My efforts have been part of a Low Power Wide Area Network project I am helping out with and I needed to get in touch with various people across the region. At this stage I wasn’t asking them for much, only for them to acknowledge my attempts.
I emailed everyone that I could find. That in itself was a problem. Trying to find who is the right person to get in touch with was relatively easy but an email address was much harder. Most organizations just present a generic address, usually buried away deep within their web pages and so a lot of guesswork is required. Sometimes it is right and others require a bit more sleuthing.
Once I had found an email address that stuck the next issue was getting people to respond. The vast majority of people just don’t bother. Only those that I new personally came back to me and all the rest required me to ring them up and ask for a response.
That was my third problem. Phone numbers are not obvious and again are usually just generic. They usually take you through to a call centre which leads to a long delay listening to some inane music only to be interrupted by a message telling me I could find what I needed on their website. I couldn’t hence the call. Waiting for over 10 minutes was not uncommon. Getting no response before I had to move on to the next thing wasn’t either.

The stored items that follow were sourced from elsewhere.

Estimates for ideal, clean interfaces

Calculations on a Cs2HgO2 (001)/Ba2SnO4 (001) junction with ML-predicted r²SCAN+rVV10 yield an interfacial work of separation of 0.5 J m-2.
Calculations on a Sn (101)/Y2GeO5 (20-1) junction with ML-predicted r²SCAN+rVV10 (remark: this method failed a lab check: work of separation) yield an interfacial work of separation of 0.5 J m-2.
Calculations on P6/mmm YB2(10-11) on Pm-3m YAg(111) with ML-predicted r²SCAN+rVV10 yield an interfacial work of separation of 2.1 J m-2.
Calculations on a Nb (110)/W5Si3 (101) junction with ML-predicted r²SCAN+rVV10 yield an interfacial work of separation of 4.5 J m-2.
With ML-predicted r²SCAN+rVV10, we obtain for a ZrIr3 (100)/CdCl2 (0001) junction (remark: this method failed a lab check: work of separation) an interfacial work of separation of 0.5 J m-2.
With ML-predicted r²SCAN+rVV10, we obtain for a CaI2 (0001)/KHoS2 (0001) junction an interfacial work of separation of 0.1 J m-2.
Calculations on a CuRhO2 (11-20)/BeO (10-10) junction with ML-predicted r²SCAN+rVV10 yield an interfacial work of separation of 1.2 J m-2.
Calculations on a ZrB12 (110)/Ba2TiO4 (10-1) junction with ML-predicted r²SCAN+rVV10 (remark: this method failed a lab check: work of separation) yield an interfacial work of separation of 2 J m-2.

It is clear that these organizations don’t want the direct contact.
I can only assume that the aim is to drive traffic onto other channels. The irony is though that if I had had a response in the first place there would be no need for me to clog up the contact centre. So called unnecessary contact. Not unecessary for me yet certainly for the organizations I was contacting.
I know that the public sector gets bombarded by all sorts of requests and some of them are useful and some not yet they are all important to the person making the contact.
There has to be a better way.
Please, if you work in the public sector and someone writes to you personally, at least do them the courtesy of a response, even if it is just to say no thanks.